Families in rural areas say the limited and sometimes non-existent broadband service makes learning challenging for students.

“We lose connection quite a bit,” Stacy Hartman, parent in Blairs Mills, Huntingdon County, said.

Stacy has an 8th grade student and a Senior in high school.
This year, her kids do school at home, on Tuesdays, Thursdays and every other Friday. She says that’s difficult because the internet runs slow or even stops.

“Without internet now, it’s not just a frustration and an annoyance, it’s our kids are not going to get an education,” Hartman, said.

The Southern Alleghenies Planning and Development Commission is made up of commissioners from Blair, Bedford, Cambria, Huntingdon, Fulton, and Somerset counties they’re working along with Fayette and Westmoreland counties to get funding for a broadband project.

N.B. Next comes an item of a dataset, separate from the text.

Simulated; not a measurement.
{"material": "Ti on ZnSe(110)", "family": "semiconductors under one contact", "design": {"semiconductor": "ZnSe", "face": "(110)", "contact": "Ti"}, "name": "Ti on ZnSe(110)", "semiconductor": "ZnSe", "semiconductor_face": "(110)", "contact": "Ti", "contact_structure": "hcp", "contact_space_group": "P6_3/mmc", "spin": "none, so any magnetic order is left out", "terminating_element": null, "segregated_element": null, "method": "Periodic cells of alternating semiconductor and contact, each with two interfaces and its own orientation of the contact, which takes the strain. The learned potential PET-MAD chose each cell's endings and arrangement. Our DFT code then relaxed all but the semiconductor's middle in r²SCAN (PAW, 480 eV). A barrier joins r²SCAN's Fermi level to the bulk's HSE06 band edges through the electrostatic potential in that middle, with spin–orbit coupling in the valence edge. It and the interface energy are means of the cell's two interfaces. The interface energy is against the bulk semiconductor and the strained contact, whose strain energy is the learned potential's, at the chemical potentials given, and against the pure element for any added atoms. A relaxation has settled once its forces are under 0.12 eV/Å and the next step promises under 0.03 eV, or once they are under 0.35 eV/Å and two steps have gained under 0.03 eV.", "check_against_measurements": {"summary": "The calculated electron barriers were compared with 84 published values, for cleanly laid metals and a few silicides on 16 semiconductors, and their difference between two semiconductors under one contact was 0.42 eV off (root mean square), or 0.38 eV without two partly finished cases. Diamond, SiC, GaN and ZnO were then set aside, as their barriers had been 0.6 to 1.2 eV off in separate checks of changing the contact, and on the other eleven it was 0.30 eV off, against 0.58 eV for predicting none, with barriers that were 0.16 eV too low on average, and nearly 0.4 eV on ZnS, ZnTe and CdTe. The difference between two contacts on one III–V crystal was worse than predicting none, and so was that between two nitrides or other such compounds on Si or Ge. On Ge, counting a later comparison, six of the seven contacts that were calculated under 0.35 eV measure 0.49 to 0.60. The ordered alloys, InAs, GaSb, AlSb, AlP, BP, BAs, BeTe, CdSe, the polar faces of CdS, compound contacts on any of these but Si and Ge, hole barriers, interface energies and the effect of changing the face are unchecked.", "properties": {"electron barrier": {"bar": "missed, with an error in a change of 0.42 eV, against a bar of 0.40 and 1.50 for predicting no change, once two partly finished cases are counted", "least_change_taken_as_resolved": "0.45 eV"}}, "failed": {"a barrier's change between two contacts on one III–V crystal": "an error in a change of 0.22 eV, against a bar of 0.40 and 0.17 for predicting no change", "a barrier's change between two nitrides or other such compounds on Si or Ge": "an error in a change of 0.36 eV, against a bar of 0.40 and 0.26 for predicting no change"}}, "notes": ["every interface is clean and at 0 K; the search lets the outer 3 to 4 Å of each crystal mix, which for a reactive metal can take up most or all of the contact, as that may be only 11 Å thick", "the search is short and can miss the lowest arrangement, and the barriers have no image lowering or band bending", "the k-mesh is shifted to leave out the zone's centre, so states at a band's very edge aren't sampled; a negative barrier means that the Fermi level lies in the band, and its size is rough", "VASP supplied the band edges' small steps from the k-mesh to the true extrema, and the spin–orbit shift"], "caution": "Some of these results are doubtful; see the notes after them.", "electron_barrier_eV": 0.46, "hole_barrier_eV": 1.83, "hse06_band_gap_eV": 2.29, "interface_energy_J_per_m2": -0.32, "values_are": "means over the cells", "cells_without_a_result": 0, "barrier_standard_error_eV": 0.09, "barrier_standard_error_is": "from these cells' scatter", "chemical_potentials_against_the_elements_eV": {"Zn": -0.85, "Se": -0.85, "Ti": 0.0}, "cells": [{"contact_face": "(10-11)", "contact_strains_percent": [1.0, -3.5], "area_angstrom2": 90.8, "formula": "Se63Ti70Zn53", "electron_barrier_eV": 0.29, "hole_barrier_eV": 2.01, "interface_energy_J_per_m2": -0.3, "rough_electron_barriers_at_the_semiconductors_upper_and_lower_faces_from_the_field_in_its_middle_eV": [0.34, 0.23], "k_mesh": [4, 2, 1], "largest_force_eV_per_angstrom": 0.116, "relaxation_settled": true, "thickest_mixed_layer_angstrom": 1.6, "contact_atoms": 70, "contact_atoms_over_3.6_angstrom_from_the_semiconductors": 37, "structure_from_the_learned_potential": {"lattice_angstrom": [[4.007, 5.667, 0.0], [-12.022, 5.667, 0.0], [-1.697, -3.095, 42.616]], "species": ["Ti", "Ti", "Ti", "Ti", "Ti", "Ti", "Ti", "Ti", "Ti", "Ti", "Ti", "Ti", "Ti", "Ti", "Ti", "Ti", "Ti", "Ti", "Ti", "Ti", "Ti", "Ti", "Se", "Ti", "Ti", "Se", "Se", "Se", "Ti", "Zn", "Se", "Se", "Se", "Zn", "Se", "Zn", "Zn", "Se", "Zn", "Zn", "Se", "Se", "Se", "Se", "Zn", "Zn", "Zn", "Zn", "Zn", "Zn", "Zn", "Se", "Se", "Se", "Se", "Se", "Se", "Se", "Se", "Zn", "Zn", "Zn", "Zn", "Se", "Se", "Se", "Se", "Zn", "Zn", "Zn", "Zn", "Se", "Se", "Se", "Se", "Zn", "Zn", "Zn", "Zn", "Se", "Se", "Se", "Se", "Zn", "Zn", "Zn", "Zn", "Se", "Se", "Se", "Se", "Zn", "Zn", "Zn", "Zn", "Se", "Se", "Se", "Se", "Zn", "Zn", "Zn", "Zn", "Se", "Se", "Se", "Se", "Zn", "Zn", "Zn", "Zn", "Se", "Se", "Se", "Se", "Zn", "Zn", "Zn", "Zn", "Zn", "Zn", "Se", "Zn", "Zn", "Se", "Se", "Se", "Zn", "Zn", "Se", "Se", "Se", "Se", "Se", "Zn", "Se", "Ti", "Se", "Ti", "Ti", "Ti", "Ti", "Ti", "Ti", "Se", "Se", "Zn", "Se", "Ti", "Ti", "Ti", "Ti", "Ti", "Ti", "Ti", "Ti", "Ti", "Ti", "Ti", "Ti", "Ti", "Ti", "Ti", "Ti", "Ti", "Ti", "Ti", "Ti", "Ti", "Ti", "Ti", "Ti", "Ti", "Ti", "Ti", "Ti", "Ti", "Ti", "Ti", "Ti", "Ti", "Ti", "Ti", "Ti", "Ti", "Ti"], "cartesian_positions_angstrom": [[-6.924, 10.978, -18.901], [-1.046, 8.136, -18.339], [-6.373, 7.885, -18.526], [0.36, 2.391, -18.37], [-3.722, 7.617, -18.526], [-5.499, 5.31, -18.047], [0.025, 5.26, -17.671], [-2.338, 1.574, -18.431], [2.59, 4.416, -18.337], [-2.768, 4.171, -17.914], [-9.055, 7.271, -18.194], [-8.594, 4.473, -17.471], [-2.233, 6.326, -16.482], [-7.335, 9.294, -16.443], [-0.863, 3.189, -16.013], [2.536, 5.99, -16.21], [-10.669, 6.186, -16.363], [-4.859, 7.552, -16.181], [-3.784, 2.313, -15.951], [-6.575, 3.422, -15.892], [-7.71, 6.548, -15.879], [1.901, 3.201, -15.964], [-4.376, 4.92, -15.666], [0.224, 5.383, -14.606], [-5.047, 10.112, -14.617], [-2.032, 1.798, -14.125], [-6.354, 7.964, -14.237], [-1.649, 7.177, -14.142], [-2.362, 4.479, -14.184], [-8.202, 10.488, -14.229], [-9.673, 6.979, -14.13], [-0.008, 4.292, -12.178], [-7.971, 4.264, -12.163], [-10.028, 8.444, -12.044], [-3.964, 4.343, -12.043], [-1.94, 8.556, -11.986], [-2.024, 2.896, -11.762], [-8.102, 9.946, -11.862], [-6.031, 8.655, -11.79], [-0.017, 5.641, -10.059], [-1.975, 7.102, -10.046], [-10.028, 7.068, -10.048], [-6.007, 7.047, -10.026], [-2.025, 1.396, -9.944], [-8.025, 5.645, -10.074], [-3.962, 5.686, -9.999], [-8.027, 11.376, -9.896], [-1.998, 8.502, -7.998], [-5.997, 8.481, -8.001], [-10.02, 8.484, -8.006], [-2.015, 2.863, -7.956], [0.003, 4.249, -8.053], [-8.015, 4.25, -8.061], [-4.012, 4.265, -8.022], [-8.011, 9.888, -7.992], [-6.011, 7.084, -6.011], [-2.004, 7.084, -6.011], [-10.018, 7.084, -6.011], [-2.004, 1.417, -6.011], [-8.014, 5.667, -6.011], [-4.007, 5.667, -6.011], [-8.014, 11.334, -6.011], [0.0, 5.667, -6.011], [-8.014, 4.25, -4.007], [-4.007, 4.25, -4.007], [-8.014, 9.918,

“Understanding that, that maybe a challenge, the December 30th date will be a challenge, we’re actively identifying other state and federal funding opportunities that we can pursue, to start to build this infrastructure out,” Brandon Carson, Director of Planning and Community Development for the Southern Alleghenies Planning and Development Commission, said.

Carson says, right now, they’re waiting to hear back from one of their federal partners, the Appalachian Regional Commission, for a $200,000 plus grant. They expect to hear back by this Fall.

Carson says the Southern Alleghenies Planning Commission is going to start the process of bringing broadband access to the 8 counties by Spring 2021, on a pilot basis. The project would be phased as state and federal grant money becomes available.